A successful serial past can also enable you to move from one
industry to another smoothly. Rene Fritz, a Vancouver, Wash.,
businessman whose first four companies were in the sawmill industry,
was able to branch into a variety of different fields, from human
resources to industrial titanium. Along the way, he figured out how to
get investors to back someone who was brand-new to a market. When he
was raising money for the titanium venture, Fritz put together a
five-minute video featuring his five-person management team explaining
why they had quit their jobs (and in most cases, taken pay cuts) to
join him. Focusing on the team paid off. He raised $5 million.
What You Never Learn: When to Stop
Ultimately, what serial entrepreneurs share is a mindset: They're
willing to just try. "Starting a company is a very imaginative,
innovative, energy-driven, fun process," says Dick Kouri,
entrepreneur-in-residence at the University of North Carolina's
business school and a 12-time company founder. Serial entrepreneurs
"can't wait to do it again," he says, and the process quickly becomes
addictive -- almost a compulsion.
Kent Sutherland, for example, sees business opportunities all
around him. His ministorage business grew out of hours spent staring at
a narrow 82- by 1,000-foot lot across the highway from his office,
contemplating what that land might be used for. And Sutherland is
evaluating several new businesses right now. "I'm 48 years old," he
says, "and I'll be working till I die, constantly looking for different
means of growing my business or starting another."

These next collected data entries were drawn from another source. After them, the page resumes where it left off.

Formula & Symmetry & Case & Functional & Remark & Result \\
\hline
ordered Hf$_{1.5}$Ti$_{1.5}$In & Pmm2 & - & r²SCAN & - & DOS within ~0.4 eV of E$_{F}$ 0.872 states/eV per atom \\
Sc2TiPt9 & P4/mmm & neutral Pt vacancy (site 3 of 4), 24-atom cell & r²SCAN & - & mean outward displacement of first-shell atoms from the defect site -0.013 Å; maximum atomic displacement in the host lattice 0.026 Å \\
ordered BaIn$_{2.5}$AlGa$_{0.5}$ & P$\bar{4}$m2 & - & TM & doubtful: it includes the strain energy of another functional's geometry & formation energy -0.34 eV/atom \\
TiMoC & R3m & (11-20) surface, 4.5 Å film & HISS & - & electron work function 3.47 eV \\
Fe$_{2}$PtPd & P4/mmm & - & EAM (force field) & - & elastic modulus C$_{44}$ 87.13 GPa; VRH Poisson's ratio 0.366; longitudinal acoustic velocity (polycrystalline average) 4.508 km s⁻¹; aggregate shear-wave velocity V$_{S}$ 2.073 km s⁻¹; Debye characteristic temperature from elastic data 295.1 K \\
Zr2NbBi & P4/mmm & - & r²SCAN & - & unit-cell edge length a 3.703 Å; c 6.405 Å; theoretical density 9.159 g cm⁻³; nearest-neighbor distance averaged over all atoms 3.054 Å; closest atom–atom distance 3.038 Å \\
MnPt$_{4}$Ni$_{5}$ & P4/m & (110) surface plane, d$_{slab}$ = 8.4 Å & vdW-DF-cx & - & DOS within ~0.2 eV of E$_{F}$ 1.671 states/eV per atom; maximum local spin moment 3.447 μ_B \\
Zr5AlSb3 & P63/mcm & Si substituting for Al, 1 in 4 & r²SCAN & - & substitution energy -0.92 eV \\
CoPdAu2In & P3m1 & Mg substituting for In, 1 in 6 & r²SCAN & - & DOS within ~0.4 eV of E$_{F}$ 0.458 states/eV per atom; total spin magnetic moment of the cell 0.033 μ_B; maximum local spin moment 2.145 μ_B; spin polarization near the Fermi level 0.30 % \\
ordered In$_{0.125}$Ga$_{0.625}$Al$_{0.25}$As & C2 & - & HSE & - & average distance between In and its 4 nearest neighbours 2.601 Å; average distance between Ga and its 4 nearest neighbours 2.469 Å \\
La$_{2}$Ni$_{2}$Zn & C2/m & - & HSE & - & mean atomic volume 20.6 Å³ per atom \\
Nb$_{2}$W$_{3}$Mo$_{4}$ & P$\bar{3}$m1 & (11$\bar{2}$0) surface plane, d$_{slab}$ = 4.5 Å & r²SCAN & - & nearest-neighbor distance averaged over all atoms 2.572 Å; distance between the top and bottom atomic planes of the slab 2.345 Å; closest atom–atom distance 2.532 Å \\
InAl$_{2}$P$_{2}$As & Cm & (010) surface plane, d$_{slab}$ = 6.0 Å & HSEsol & - & calculated lowest direct band-gap energy E$_{dir}$ 1.357 eV \\
Cu$_{2}$SiSe$_{4}$ & I$\bar{4}$2m & - & r2SCAN+D4 & - & DOS within ~0.4 eV of E$_{F}$ 0.662 states/eV per atom \\
Pb3Sn2SSe4 & I4/mmm & (100) surface, 8.5 Å film & HSE & - & calculated lowest direct band-gap energy E$_{dir}$ 1.364 eV \\
In$_{5}$Al$_{2}$As$_{4}$Sb$_{3}$ & Cm & neutral antimony vacancy (next to 1 Al and 3 In), relative to the pure elements, supercell of 28 atoms & r²SCAN & - & defect formation energy 2.69 eV \\
NbS & P3m1 & chromium replacing niobium, 1 of 18 replaced & HSE & - & substitution energy 0.57 eV \\
Na$_{5}$CuO$_{2}$Te & P4/mmm & arsenic replacing tellurium, 1 of 4 replaced & r2SCAN+D3(BJ) & - & substitution energy 2.55 eV \\
MgTaGe & - & (001) surface slab, slab thickness of about 14 Å, indexed in the ordered cell, Mg atoms nearest the surface replaced with Al & SOGGA & - & electron work function 4.46 eV \\
Hf$_{4}$IrAu & P4/mmm & (110) surface plane, d$_{slab}$ = 9.1 Å & GGA-PBEsol & - & electron work function 4.00 eV \\
TaV$_{3}$N$_{3}$ & C2/m & - & PET-OMat-S (machine-learned potential) & - & alloy formation enthalpy from the I4/mmm parent compounds V$_{4}$N$_{3}$ and Ta$_{4}$N$_{3}$ 8.438 meV/atom \\
AuCu2 & I4/mmm & (110) surface, 6.5 Å film & HISS+SOC & - & DOS within ~0.2 eV of E$_{F}$ 0.193 states/eV per atom \\
La$_{3}$Pd$_{6}$Zn$_{2}$Al & P$\bar{3}$m1 & (10$\bar{1}$0) surface plane, d$_{slab}$ = 4.9 Å & r²SCAN & - & calculated electronic band gap 0.00 eV \\
Zr$_{2}$PtGe & P2$_{1}$/m & (010) surface plane, d$_{slab}$ = 3.9 Å & r2SCAN+SOC & - & DOS within ~0.2 eV of E$_{F}$ 0.962 states/eV per atom \\
BaSr3Zn2 & P4mm & K substituting for Sr (13-fold site), 1 in 12 & HSEsol & - & DOS within ~0.4 eV of E$_{F}$ 0.790 states/eV per atom \\
Ru6Pt & C2/m & neutral C interstitial, 35-atom cell, Ru-rich & HSE & doubtful: it includes the strain energy of another functional's geometry & defect formation energy -0.17 eV \\
Ca$_{5}$Sn$_{2}$Sb & Fmmm & lead replacing tin, 1 of 8 replaced & r2SCAN+SOC & doubtful: it includes the strain energy of another functional's geometry & substitution energy 0.17 eV \\
PtPd$_{4}$Cu$_{3}$ & Pmma & neutral palladium vacancy (site 2 of 2), relative to the pure elements, supercell of 32 atoms & GGA-PBEsol & - & defect formation energy 1.57 eV \\
UBC & Cmcm & (100) surface, 3.6 Å film & PBEsol+SOC & - & DOS within ~0.2 eV of E$_{F}$ 2.101 states/eV per atom \\
Ga$_{4}$Al$_{4}$N$_{7}$P & Cm & neutral gallium vacancy (site 2 of 4), relative to the pure elements, supercell of 32 atoms & GGA-PBEsol & - & defect formation energy 5.76 eV \\
ordered In$_{0.2}$Ga$_{0.8}$P$_{0.8}$As$_{0.2}$ & Cm & (010) surface plane, d$_{slab}$ = 5.9 Å & HISS+SOC & - & E$_{vac}$ − E$_{CBM}$ 4.70 eV \\
HfTaW$_{2}$Si$_{2}$ & Fmm2 & (110) surface plane, d$_{slab}$ = 6.5 Å & HISS & - & calculated electronic band gap 0.00 eV \\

DFT results

tetragonal V<sub>7</sub>Cr (No. 139), ε<sub>biax</sub> = +3% in the (001) plane, all other strains zero | r²SCAN (remark: without LO-TO splitting) | maximum zone-center phonon frequency (no LO-TO splitting): 261 cm⁻¹
tetragonal WAu<sub>2</sub>Ag (No. 123) | HSE (remark: without LO-TO splitting) | maximum zone-center phonon frequency (no LO-TO splitting): 161 cm⁻¹
NbMnFeSn (F-43m) | PET-OMat-S (machine-learned potential) (remark: without LO-TO splitting) | maximum zone-center phonon frequency (no LO-TO splitting): 252 cm⁻¹
tetragonal TaNbAl<sub>6</sub> (No. 123) | r²SCAN (remark: without LO-TO splitting) | maximum zone-center phonon frequency (no LO-TO splitting): 350 cm⁻¹
tetragonal RuCoNiAl<sub>3</sub> (No. 99) | HSE (remark: without LO-TO splitting) | maximum zone-center phonon frequency (no LO-TO splitting): 416 cm⁻¹
triclinic BaAu<sub>2</sub>SiS<sub>3</sub>Se (No. 1) | GGA-PBEsol (remark: without LO-TO splitting) | maximum zone-center phonon frequency (no LO-TO splitting): 493 cm⁻¹
rhombohedral ZrTiCSe (No. 160) | PET-OMat-S (machine-learned potential) (remark: without LO-TO splitting) | maximum zone-center phonon frequency (no LO-TO splitting): 545 cm⁻¹
cubic SrGeBr<sub>6</sub> (No. 225) | PET-MAD-S 1.6 (machine-learned potential) (remark: without LO-TO splitting) | maximum zone-center phonon frequency (no LO-TO splitting): 210 cm⁻¹
ZrTiNbN3 (P3m1) | r²SCAN (remark: without LO-TO splitting) | maximum zone-center phonon frequency (no LO-TO splitting): 557 cm⁻¹
La2Co2SnSi (P4mm) | r²SCAN (remark: without LO-TO splitting) | maximum zone-center phonon frequency (no LO-TO splitting): 281 cm⁻¹
Lu2In3Ga3N8 (P3m1) | GGA-PBEsol (remark: without LO-TO splitting) | maximum zone-center phonon frequency (no LO-TO splitting): 685 cm⁻¹
Ga2Al2As3Sb (C2), -1% biaxial strain in the (001) plane | GGA-PBEsol (remark: without LO-TO splitting) | maximum zone-center phonon frequency (no LO-TO splitting): 354 cm⁻¹
monoclinic GeClBr (No. 12), external pressure of 2 GPa | r2SCAN+rVV10 (remark: without LO-TO splitting) | maximum zone-center phonon frequency (no LO-TO splitting): 265 cm⁻¹
trigonal Hf<sub>2</sub>SnSSe<sub>5</sub> (No. 156) | r2SCAN+D3(BJ) (remark: without LO-TO splitting) | maximum zone-center phonon frequency (no LO-TO splitting): 301 cm⁻¹
rhombohedral YGaH<sub>6</sub> (No. 166), biaxial ε<sub>∥</sub> = -1%, (0001) plane | PET-OMAD-S (machine-learned potential) (remark: without LO-TO splitting) | maximum zone-center phonon frequency (no LO-TO splitting): 1559 cm⁻¹
orthorhombic V<sub>5</sub>Fe (No. 65) | r²SCAN (remark: without LO-TO splitting) | maximum zone-center phonon frequency (no LO-TO splitting): 321 cm⁻¹
Bi2WO6 (Aea2) | r²SCAN (remark: without LO-TO splitting) | maximum zone-center phonon frequency (no LO-TO splitting): 990 cm⁻¹ [measured: Bi2WO6 (orthorhombic Aurivillius, Pca21): highest zone-centre phonon 816 cm⁻¹ (powder, 300 K, Raman)]
rhombohedral Ba<sub>3</sub>SiS<sub>4</sub>O (No. 160), constrained to the Ba<sub>3</sub>GeS<sub>4</sub>O lattice | r²SCAN (remark: without LO-TO splitting) | maximum zone-center phonon frequency (no LO-TO splitting): 882 cm⁻¹
trigonal HfCrSi<sub>2</sub>C<sub>4</sub> (No. 156) | GGA-PBEsol (remark: without LO-TO splitting) | maximum zone-center phonon frequency (no LO-TO splitting): 769 cm⁻¹
orthorhombic CdBe<sub>3</sub>S<sub>3</sub>Se (No. 25) | SevenNet-l3i5+D3(BJ) (machine-learned potential) (remark: without LO-TO splitting) | maximum zone-center phonon frequency (no LO-TO splitting): 621 cm⁻¹
hexagonal Mg<sub>2</sub>CoSn (No. 194), +2% [11-20] uniaxial strain, lateral dimensions fixed | GGA-PBEsol (remark: without LO-TO splitting) | maximum zone-center phonon frequency (no LO-TO splitting): 282 cm⁻¹
hexagonal HfCu<sub>2</sub> (No. 191) | r²SCAN (remark: without LO-TO splitting) | maximum zone-center phonon frequency (no LO-TO splitting): 242 cm⁻¹
cubic BAs (F-43m), +3% uniaxial strain along [001] | DFT-LDA (remark: without LO-TO splitting) | maximum zone-center phonon frequency (no LO-TO splitting): 691 cm⁻¹ [measured: unstrained BAs (zinc blende, F-43m): highest zone-centre phonon 698 cm⁻¹ (single crystal, 294 K, Raman spectroscopy)]
cubic Ba2BiTaO6 (Fm-3m) | HSE (remark: without LO-TO splitting) | maximum zone-center phonon frequency (no LO-TO splitting): 821 cm⁻¹
MgAuCuSn (F-43m), on the lattice of MgNiCuSn | GGA-PBEsol (remark: without LO-TO splitting) | maximum zone-center phonon frequency (no LO-TO splitting): 291 cm⁻¹
tetragonal BeS (No. 136), biaxial ε<sub>∥</sub> = +3%, (001) plane | r²SCAN (remark: without LO-TO splitting) | maximum zone-center phonon frequency (no LO-TO splitting): 602 cm⁻¹
rhombohedral Pb<sub>4</sub>CdSTe<sub>4</sub> (No. 166), under uniaxial strain of +3% in the [1-100] direction | r²SCAN (remark: without LO-TO splitting) | maximum zone-center phonon frequency (no LO-TO splitting): 188 cm⁻¹
rhombohedral SrTl<sub>2</sub>O<sub>2</sub> (No. 166) | rev-vdW-DF2 (remark: without LO-TO splitting) | maximum zone-center phonon frequency (no LO-TO splitting): 409 cm⁻¹
monoclinic Cs<sub>2</sub>MoO<sub>2</sub>S<sub>2</sub> (No. 15), biaxial ε<sub>∥</sub> = -3.6%, (001) plane | r²SCAN (remark: without LO-TO splitting) | maximum zone-center phonon frequency (no LO-TO splitting): 887 cm⁻¹
rhombohedral IrNiSn<sub>4</sub> (No. 166) | HSE12s (remark: without LO-TO splitting) | maximum zone-center phonon frequency (no LO-TO splitting): 182 cm⁻¹
trigonal Cu<sub>2</sub>Al<sub>3</sub> (No. 164) | PET-OMAD-S (machine-learned potential) (remark: without LO-TO splitting) | maximum zone-center phonon frequency (no LO-TO splitting): 343 cm⁻¹
monoclinic PbNb<sub>2</sub>O<sub>6</sub> (No. 12), biaxial ε<sub>∥</sub> = +3%, (001) plane | AM05 (remark: without LO-TO splitting) | maximum zone-center phonon frequency (no LO-TO splitting): 822 cm⁻¹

Other serial entrepreneurs, perhaps less self-aware, claim they've
finally had enough. Ron Berger, for example, swears that Figaro's is
his last venture. Well, except that bakeries are interesting, and he
could do a lot with ice cream. And Frank Giotto insists that three
companies are all he wants. On the other hand, he did start a
restaurant last year (it folded); and he also recently took a 25% stake
in a Chinese cable manufacturer. But other than that, no more, he says
firmly. "I don't see myself really..." and he pauses, maybe thinking of
a real estate venture or an electronics company or a snazzier foosball
parlor, and the rush that comes with creating those. "Well -- ahhh --
who knows," he laughs. "If you threw in your fishing line and caught a
fish every time, you wouldn't go fishing. Because there wouldn't be a
challenge." In the adrenaline-fueled world of building companies,
fortunately, another challenge is always sure to present itself.